报告人介绍
Jiashun Jin is Professor in Statistics & Data Science and Affiliated Professor in Machine Learning at Carnegie Mellon University. His earlier work was on the analysis of Rare/Weak signals in big data, focusing on the development of (Tukey’s) Higher Criticism and practical False Discovery Rate (FDR) controlling methods. His more recent interest is on the analysis of complex network and text data, where he has led a team collecting a large-scale data set on statistical publications called the MADStat. In these areas, Jin has co-authored three Editor’s Invited Discussion papers and three Editor’s Invited Review papers. Jin is an elected IMS fellow and an elected ASA fellow, and he has delivered the highly selective IMS Medallion Lecture in 2015 and IMS AoAS (Annals of Applied Statistics) Lecture in 2016. He was also a recipient of the NSF CAREER award and the IMS Tweedie Award. He has served as Associate Editor for several statistical journals and he is currently severing IMS as the IMS Treasurer.
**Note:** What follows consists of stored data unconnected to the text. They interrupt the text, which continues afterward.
With r2SCAN+rVV10, we obtain for C3GeSi3Sn in P3m1, #156 (under an applied pressure of 1.5 GPa) a volume of 13.8 Å³/atom.

Calculations on Zn2NCl in P3m1 (+3% biaxial strain in the (0001) plane, other dimensions held) with SevenNet-0+D3(BJ) (machine-learned potential) yield an energy relative to the unstrained cell of 18.50 meV/atom and a mean in-plane stress, positive in tension of 5.422 GPa.

Calculations on Co6Ge3Si3Ti in P6mm, #183 with DFT (PBEsol) yield a volume of 11.9 Å³/atom.

Calculations on Ge4NbSc in F222, #22 with DFT (PBEsol) yield a formation energy of -0.49 eV/atom.

With PET-OMAD-S (machine-learned potential), we obtain for O5TiW in Pmc2_1, #26 a shear modulus (Hill average) of 18.72 GPa, a Young's modulus (Hill average) of 40.94 GPa, a Poisson's ratio (Hill average) of 0.094, a longitudinal speed of sound in a polycrystal of 3.038 km/s, a transverse speed of sound in a polycrystal of 2.034 km/s and an elastic Debye temperature of 260.7 K.

With DFT-LDA, we obtain for NaCl-type indium monophosphide a density of states within about 0.2 eV of the Fermi level of 0.533 states/eV per atom and a mean Fermi velocity of 7.581 10⁵ m/s.

Calculations on NaPbSi in P6_3/mmc, #194 with PET-MAD-S 1.6 (machine-learned potential) yield a lowest optical phonon at the zone centre (negative if imaginary) of -124.5 cm⁻¹.

Calculations on a sheet of Pb2SSe (-1% uniaxial strain in its plane, at right angles to a shortest lattice vector) with DFT-LDA (remark: doubtful) yield an ionization energy of 4.66 eV.

Calculations on CoNiRu in Cm, #8 with revTPSS yield a net magnetic moment of 0.66 μB/atom.

Calculations on In3Ru in P4_2/mnm, #136 (uniaxial strain ε = -1.5% along [110]) with SevenNet-l3i5 (machine-learned potential) yield an energy relative to the unstrained cell of 1.466 meV/atom and a uniaxial stress, positive in tension of -1.359 GPa.

Calculations on Cl4N4Ta4W in P3m1, #156 with rev-vdW-DF2 yield a volume of 17.3 Å³/atom.

Calculations on Pt4S3Se5 in P3m1, #156 with DFT-LDA (remark: doubtful: it includes the strain energy of another functional's geometry) yield a formation energy of -0.46 eV/atom.

With DFT (PBE), we obtain for SnSiO4 in Cmmm (+0.75% biaxial strain in the (001) plane) a computed smallest direct gap of 1.676 eV.

With PET-OMat-S (machine-learned potential), we obtain for As3Ga2In5P4 in R3m, #160 (remark: without LO-TO splitting) a highest zone-center phonon frequency of 317 cm-1.

Calculations on O8ScSi2Ta in I-4m2, #119 with DFT (PBEsol) yield a mean electron effective mass of 1.65 m_e.

With DFT (PBE), we obtain for GaIn2Sb3 in Imm2, #44 a lowest optical phonon at the zone centre (negative if imaginary) of 42.56 cm⁻¹.

Calculations on HfO6Si2 in C2, #5 with DFT (PBEsol) yield a volume of 15.5 Å³/atom.

With DFT (PBE), we obtain for a sheet of Bi2Se3 (+2% biaxial strain in its plane) a mean distance to the nearest neighbour of 2.940 Å, a height between the outermost atoms of 6.890 Å, a shortest distance from Se to its first shell of neighbours of 2.894 Å and a longest distance from Se to its first shell of neighbours of 3.123 Å.

Calculations on Pd4Ag5Sn3 in P3m1 with MACE-MPA-0 (machine-learned potential) yield a lowest optical phonon at the zone centre (negative if imaginary) of 31.40 cm⁻¹.

Calculations on B2Fe6NiY3 in P6_3/mmc, #194 with DFT (PBE) yield a largest spin moment on one atom of 1.820 μB.

Calculations on AgCl3Li2 in Immm, #71 ((100) biaxial strain, ε = +2.4%) with MACE-MPA-0+D3(BJ) (machine-learned potential) yield an energy relative to the unstrained cell of 4.438 meV/atom and a mean in-plane stress, positive in tension of 1.576 GPa.

Calculations on C3Si2Ti in P3m1, #156 with DFT (PBEsol) yield a volume of 10.7 Å³/atom.

With HSE06 hybrid DFT, we obtain for Cd2MnSeTe2 in Imm2, #44 ((001) biaxial strain, ε = -3%) a largest spin moment on one atom of 4.461 μB.

With DFT (PBEsol), we obtain for Cd3Mg2Te5 in Imm2, #44 a density of 5.056 g/cm³, a mean distance to the nearest neighbour of 2.789 Å, a lattice constant a of 4.573 Å, a lattice constant b of 22.84 Å, a lattice constant c of 6.440 Å and a mean distance from the Cd site to its 4 nearest neighbours of 2.803 Å.

With rev-vdW-DF2, we obtain for B4LiSn2 in Amm2, #38 a volume of 16.2 Å³/atom.

Calculations on C4Ta3Ti in Pmmm, #47 (+3% strain along [010], no Poisson relaxation) with DFT-LDA yield an energy relative to the unstrained cell of 21.27 meV/atom and a uniaxial stress, positive in tension of 20.41 GPa.

With DFT-LDA, we obtain for ZrSi (zirconium monosilicide) in P6_3/mmc, #194 ((0001) biaxial strain, ε = -0.8%) a volume of 19.5 Å³/atom. Experimentally, unstrained ZrSi (Cmcm) has a volume of 17.49 Å³/atom (diffraction).

Calculations on HfO6Pb2Ti in P4mm, #99 with DFT (PBEsol) yield a static dielectric constant of 155.7.

Calculations on Lu2Si2O7 (lutetium disilicate) in Fd-3m, #227 with DFT-LDA yield a computed smallest direct gap of 5.190 eV. When Lu2Si2O7 (C2/m) is measured, the optical gap is 7.15 eV (10 K, exciton peak in synchrotron VUV luminescence excitation).

With MACE-MPA-0 (machine-learned potential), we obtain for HfMgO6SrTi in Pmmm, #47 (remark: without LO-TO splitting) a highest zone-center phonon frequency of 837 cm-1.

Calculations on Bi4OSe4Te in Cm, #8 with HSE06 hybrid DFT yield a computed band gap of 0.56 eV.

Calculations on LaTi2SbO6 in Cm (at 16 GPa) with DFT (PBEsol) yield a density of states within about 0.2 eV of the Fermi level of 0.142 states/eV per atom.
Computed values

[LAK on r2SCAN geometries] amorphous 4:2:3 indium-gallium-zinc oxide, In atom (bonded to 5 O at 2.05 to 2.24 Å), pristine, quenched model 3 (remark: such values missed their lab check, which had only other elements; a learned potential made the glass): quadrupole coupling constant C_Q of ¹¹⁵In = 230 MHz
[r2SCAN ΔSCF on r2SCAN+rVV10 geometries] (101) surface of α-cristobalite SiO2 with a single-silanol density of 4.9 nm⁻², surface O atom (bonded to Si, and to B of the adsorbate; 0.3 Å below the adsorbate-free surface's top heavy atom) beside the adsorbed product of the step O-BCl2* + NH3 → O-BCl(NH2)* + HCl (earlier: BCl3 binds at O-H and loses Cl as HCl), coverage 0.61 × 10¹⁴ cm⁻² (remark: its lab check passed, but had no case like this; the product may have lower forms): O 1s core-level binding energy (CLBE, from the surface's pre-adsorption vacuum level, aligned to one measured peak) = 538.38 eV, O 1s binding energy shift relative to the substrate peak = 0.41 eV, O 1s core-level shift excluding final-state screening, relative to the same line of the substrate = 0.30 eV, final-state contribution to the O 1s core-level shift relative to the substrate peak = 0.11 eV
[r2SCAN+rVV10] Ca/Ta co-doped zinc-blende AlN (4.17% Ca and 2.08% Ta, as fractions of cation sites), zero stress, one Al45Ca2TaN48 special quasirandom structure (SQS): N effective coordination number = 3.9, mean bond distance of N to its bonded neighbours = 1.899 Å
[RPBE//rev-vdW-DF2] reaction Ti(HN(CH3)2)N* → TiN* + HN(CH3)2* on N/Ti-terminated TiN(100): ETS − EIS, with the adsorbed reactant as initial state = 1.10 eV
[harmonic transition-state theory on optB88-vdW//rev-vdW-DF2] reaction Al(C2H5)(Cp)* → Al(Cp)* + C2H5* on Al/Sc-terminated Al3Sc(111) (remark: the same calculation in rev-vdW-DF2 missed its lab check on barriers): log10 of the forward rate coefficient in s⁻¹ at 200 °C = 5.1, log10 of the forward rate coefficient in s⁻¹ at 300 °C = 6.3, log10 of the forward rate coefficient in s⁻¹ at 400 °C = 7.2, lg(k_rev/s⁻¹) at 300 °C, site-normalised, unit coverages = 7.0
[DFT (r2SCAN)] low-density non-crystalline InGaZnO4 (mass density 5.24 g/cm³), nearest metal to an H on metal at interstitial H (charge -1) (remark: such values missed their lab check; a learned potential made the glass; most sites probably have a lower form): ⁷¹Ga QCC magnitude (C_Q), avg. of 10 sites where the metal is Ga = 25.6 MHz, ⁷¹Ga QCC magnitude (C_Q), min. of 10 sites where the metal is Ga = 7.3 MHz, upper end of the range of unsigned ⁷¹Ga quadrupole couplings C_Q at 10 such gallium sites = 46.4 MHz, 1σ spread in the absolute ⁷¹Ga quadrupole coupling constant C_Q across 10 sites where the atom is Ga = 12.2 MHz, size of the quadrupole coupling C_Q of ⁷¹Ga (mean over the 5 sites where it's bonded to 3 O and 1 H) = 27.2 MHz, size of the quadrupole coupling C_Q of ⁷¹Ga (mean over the 5 sites where it's bonded to 4 O and 1 H) = 24.1 MHz
[r2SCAN molecular dynamics] Si0.5Ge0.5(100)-2×1 passivated with one chlorine atom per dimer atom, one impact of a neutral 25 eV Ar atom, incident along the normal, on a line that passes 0.53 Å from Cl 2.0 Å above the top and 1.22 Å from Ge at the top, slab at 0 K, depths below the host's highest atom, negative above it (remark: one trajectory, not a mean): Ek(slab) after 205.9 fs = 6.49 eV, Ek(slab) after 331.9 fs = 5.65 eV
[harmonic transition-state theory on RPBE//rev-vdW-DF2] the reaction Mo((CH3)3CN)2Cl2* + AlH3* → Mo((CH3)3CN)2Cl* + AlH3Cl* on Mo(110) (remark: a bond is so stretched that an adsorbate may be little more than its pieces; a lower path, on which other bonds change too, may exist; a lower minimum than the products' lies just after the saddle; the barrier may be far too high, as the path may not begin at the reactant's lowest pose): lg(k_rev/s⁻¹) at 300 °C, site-normalised, unit coverages = 3.0
[PBE0-D3(BJ)/SMD//B3LYP-D4] aqueous-phase scission of the Si-C linkage by HF2⁻ in the SiF3-CH3 cluster representing an organosilicate low-κ dielectric, 3 added explicit waters, c(etchant) = 1 mol/L, along the associative path (remark: this method missed its lab check): Gibbs energy ΔG of the post-reactive complex relative to the reactants at infinite separation (25 °C) = -83.4 kJ mol⁻¹
[DD-PBE0 on HSE06 geometries] α-alumina, Zr_Al, charge 0, spin 1/2, about C1 symmetry, nucleus: Al with 6 O at 1.84 to 1.97 Å, 3.57 Å from the atom with the most spin (remark: the sign means little, as η is near 1): ²⁷Al quadrupolar coupling constant = 2.58 MHz
[transition-state theory on CCSD(T)//PBE0-D3(BJ)] gas-phase reaction ZnH(NEt2) → ZnH(NHEt) + C2H4 (remark: not checked against measurements): base-10 logarithm of the high-pressure limiting rate constant (in s⁻¹) at 200 °C = -16.3, base-10 logarithm of the high-pressure limiting rate constant (in s⁻¹) at 300 °C = -11.1, base-10 logarithm of the high-pressure limiting rate constant (in s⁻¹) at 400 °C = -7.3
[hybrid DFT (HSE06)] ZB gallium arsenide, H_i: highest thermodynamically stable charge state = 1 e, q_min (lowest stable charge state) = -1 e
[hybrid DFT (HSE06)] wurtzite AlN co-doped with Zn (33.3% of cation sites) and V (16.7% of cation sites), stress-free, Al24Zn16V8N48 SQS supercell, one configuration, monodomain (remark: the same calculation in r2SCAN+rVV10 missed its lab check): d33 = 6.8 pm/V, d31 = -2.5 pm/V, d15 = -1.1 pm/V, effective d33,f of a film clamped by its substrate, along c = 4.81 pm/V
[rev-vdW-DF2//r2SCAN+rVV10] bare Co(0001), bis(ethylcyclopentadienyl)ruthenium adsorbed on a full inhibitor layer of ethanol (bound by EtOH → C2H5O* + ½ H2; 5.4 per nm²), 1.47 nm² cell (remark: not checked against measurements): molecular adsorption energy (negative if bound) = -0.55 eV
[r2SCAN+rVV10] β-Si3N4(0001) covered with NH2 (6.0 nm⁻²) and NH (6.0 nm⁻²), band of the umbrella of CH3 bonded to C (2 modes per cell) at the reacting site after the step N-H* + Hf(MeCp)2Me(OMe) → N-Hf(MeCp)2(OMe)* + CH4, simulation cell of 1.5 nm² (remark: such values missed their lab check in r2SCAN+rVV10; the product may have lower forms): intensity-weighted average harmonic wavenumber = 1394 1/cm
[PBEsol on r2SCAN+rVV10 geometries] Zr-doped BaTiO3 perovskite (4 Zr replacing Ti per 8 f.u.), unstressed Cc phase, one quasi-random configuration, a ≤ b ≤ c in the pseudocubic frame (remark: not checked against measurements): mean Born dynamical charge of barium in the a direction = 2.76 e, site-averaged b-axis Born effective charge of barium = 2.77 e, average dynamical effective charge of barium in the c direction = 2.77 e, mean Born dynamical charge of titanium in the a direction = 5.86 e, site-averaged b-axis Born effective charge of titanium = 5.72 e, average dynamical effective charge of titanium in the c direction = 5.72 e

Q: What does r2SCAN give for Ga7AlN2P6 in #160?
A: The average volume per atom is 17.8 Å³/atom.

Q: What does HSE06@PBE give for Mg6WSO12 in #148?
A: The computed Eg (direct) is 5.066 eV.

Task: estimate the PBE+D3 result for Mg6S4TeSe in R3.
Answer: average volume per atom 25.1 Å³/atom

Q: What does r2SCAN give for strontium hafnium titanium oxide (Sr2HfTiO6) in #124 (remark: doubtful: it includes the strain energy of another functional's geometry)?
A: The ΔE vs. I4/m order is 8.318 meV/atom.

Q: What does PET-MAD-S 1.6+D3(BJ) (machine-learned potential) give for Al3As2P in P3m1?
A: The E_form is -0.63 eV atom⁻¹.

Task: estimate the PBEsol result for niobium arsenide (NbAs) in #109 (fixed NbP cell).
Answer: G_Hill 106.8 GPa, isotropic Young's modulus in the Voigt–Reuss–Hill (VRH) scheme 282.7 GPa, C11 411.0 GPa, C12 243.7 GPa, C13 200.3 GPa and C33 327.3 GPa

Task: estimate the rSCAN result for a 2D form of HfSnSe2Te2 (remark: doubtful).
Answer: work function Φ 5.35 eV

Q: What does r2SCAN give for GaAl2Sb2As in Imm2 (+1.5% biaxial strain in the (001) plane)?
A: The longest center-to-vertex distance in the Ga coordination polyhedron is 2.665 Å and the strain along the (001) plane normal is -1.409 %.

Task: estimate the GW (G0W0 from PBE) result for Ge2As2Te5 in P-3m1.
Answer: computed energy gap 0.40 eV

Task: estimate the PBEsol result for HZO (HfZrO4) in #115 (biaxially strained by +0.5% in the (001) plane).
Answer: εs 67.4
Experimentally, Hf0.5Zr0.5O2 (alloy, Pca21) has a static permittivity of 36 (10 nm film, 1 kHz, zero bias, oxygen-rich (10 s ozone dose), ferroelectric, small-signal capacitance).

Task: estimate the PBE result for Pd6Ge2Si in P-62m (+3.6% biaxial strain in the (0001) plane, other dimensions held).
Answer: computed energy gap 0.00 eV

Q: What does PET-OMat-S (machine-learned potential) give for lithium niobium fluoride (LiNbF3) in #194?
A: The B0 is 44 GPa.

Q: What does PBE give for Ba2ZnBiSb in Ima2?
A: The average volume per atom is 37.8 Å³/atom.

Q: What does r2SCAN give for beta-cuprous mercuric iodide (biaxially strained by +1.2% in the (100) plane)?
A: The average volume per atom is 33.7 Å³/atom.
Experimentally, unstrained Cu2HgI4 (I-42m) has a volume of 32.45 Å³/atom (diffraction).

Q: What does PBEsol give for W3MoO12 in Pmm2 (+1.5% uniaxial strain along [001])?
A: The lattice parameter a is 5.307 Å, the b-axis lattice constant is 10.62 Å, the lattice constant c is 3.996 Å, the density ρ is 6.191 g/cm³, the mean nearest-neighbor separation is 1.823 Å and the distance from molybdenum to the closest atom in its first coordination shell is 1.715 Å.

Task: estimate the PBEsol+D3(BJ) result for In3Ga4AlS8 in P3m1 (on the lattice of In3Ga4AlSe8).
Answer: computed energy gap 0.50 eV

Task: estimate the GFN1-xTB (tight binding) result for rock-salt TiC in Fm-3m (+2% uniaxial strain along [001], other dimensions held).
Answer: wavenumber of the lowest-lying optical phonon at the Brillouin zone centre (negative if imaginary) 322.2 1/cm

Q: What does PBE give for rhombohedral barium titanium oxide (biaxially strained by +1.6% in the (10-10) plane)?
A: The wavenumber of the lowest-lying optical phonon at the Brillouin zone centre (negative if imaginary) is 147.6 1/cm.

Q: What does PBEsol give for HfSi2N4 in #11?
A: The average volume per atom is 12.2 Å³/atom.

Task: estimate the PBEsol result for cesium manganese telluride (Cs2MnTe2) in #72 (uniaxially strained by -3% along [010]).
Answer: average volume per atom 41.3 Å³/atom
Measurements on unstrained Cs2MnTe2 (Ibam) find a volume of 43.20 Å³/atom (diffraction).

Task: estimate the r2SCAN result for perovskite-type YRh3B in Pm-3m (+3% biaxial strain in the (110) plane).
Answer: density of states within about 0.2 eV of the Fermi energy 0.698 states/eV per atom, total energy per atom referenced to zero strain 25.52 meV/atom and mean in-plane stress σ∥ (positive = tensile) 9.031 GPa

Task: estimate the PET-OMat-S (machine-learned potential) result for AlBNP in #156 (+2% biaxial (0001) strain at constant perpendicular cell length).
Answer: wavenumber of the lowest-lying optical phonon at the Brillouin zone centre (negative if imaginary) 172.1 1/cm

Q: What does PBE give for SnGeBi4Te8 in #12 (biaxially strained by -1.5% in the (001) plane)?
A: The average volume per atom is 32.3 Å³/atom.

Q: What does PBEsol give for Fe2CoNi intermetallic in #25?
A: The magnetic moment is 1.90 μB per atom.

Task: estimate the PBEsol result for sodium perrhenate (NaReO4) in #88.
Answer: mh* (harmonic average over directions) 3.108 m_e

Task: estimate the LDA result for CaF2-type nickel disilicide (biaxially strained by -2.4% in the (110) plane).
Answer: average volume per atom 12.5 Å³/atom
When unstrained NiSi2 (Fm-3m) is measured, the volume is 13.17 Å³/atom (diffraction).

Q: What does PBE give for InAlGa2N3P in #6?
A: The average volume per atom is 14.6 Å³/atom.

Task: estimate the PBE result for Pt4GeSi3 in Pm.
Answer: E_form -0.61 eV atom⁻¹

Task: estimate the PET-MAD-S 1.6 (machine-learned potential) result for titanium orthosilicate (TiSiO4) in #65 (+1.5% biaxial (010) strain at constant perpendicular cell length) (remark: without LO-TO splitting).
Answer: highest Γ-point phonon frequency 841 1/cm

Task: estimate the PBE result for Ti4CN3 in #123 (uniaxially strained by +2% along [001]).
Answer: density of states within about 0.2 eV of the Fermi energy 0.403 states/eV per atom, total energy per atom referenced to zero strain 5.676 meV/atom and uniaxial stress σ (positive in tension) 9.142 GPa

Q: What does PBE give for scandium aluminum nitride (ScAlN2) in #33?
A: The E_form is -1.52 eV atom⁻¹.

Q: What does PBE+U give for Ba2FeTaO6 in P4/mmm?
A: The magnetic moment is 0.50 μB per atom.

Beyond his academic career, Jin has also gained valuable experience in industry by doing research at Two-Sigma Investments and Google LLC.
内容介绍
In his Fisher’s Lecture in 1996, Efron suggested that there is a philosophical triangle in statistics with “Bayesian”, “Fisherian”, and “Frequentist” being the three vertices, and most of the statistical methods can be viewed as a convex linear combination of the three philosophies. We collected and cleaned a data set consisting of the citation and bibtex (e.g., title, abstract, author information) data of 83,331 papers published in 36 journals in statistics and related fields, spanning 41 years. Using the data set, we constructed 21 co-citation networks, each for a time window between 1990 and 2015. We propose a dynamic Degree-Corrected Mixed-Membership (dynamic-DCMM) model, where we model the research interests of an author by a low-dimensional weight vector (called the network memberships) that evolves slowly over time. We propose dynamic-SCORE as a new approach to estimating the memberships. We discover a triangle in the spectral domain which we call the Statistical Triangle, and use it to visualize the research trajectories of individual authors. We interpret the three vertices of the triangle as the three primary research areas in statistics: “Bayes”, “Biostatistics” and “Non-parametrics”. The Statistical Triangle further splits into 15 sub- regions, which we interpret as the 15 representative sub-areas in statistics. These results provide useful insights over the research trend and behavior of statisticians.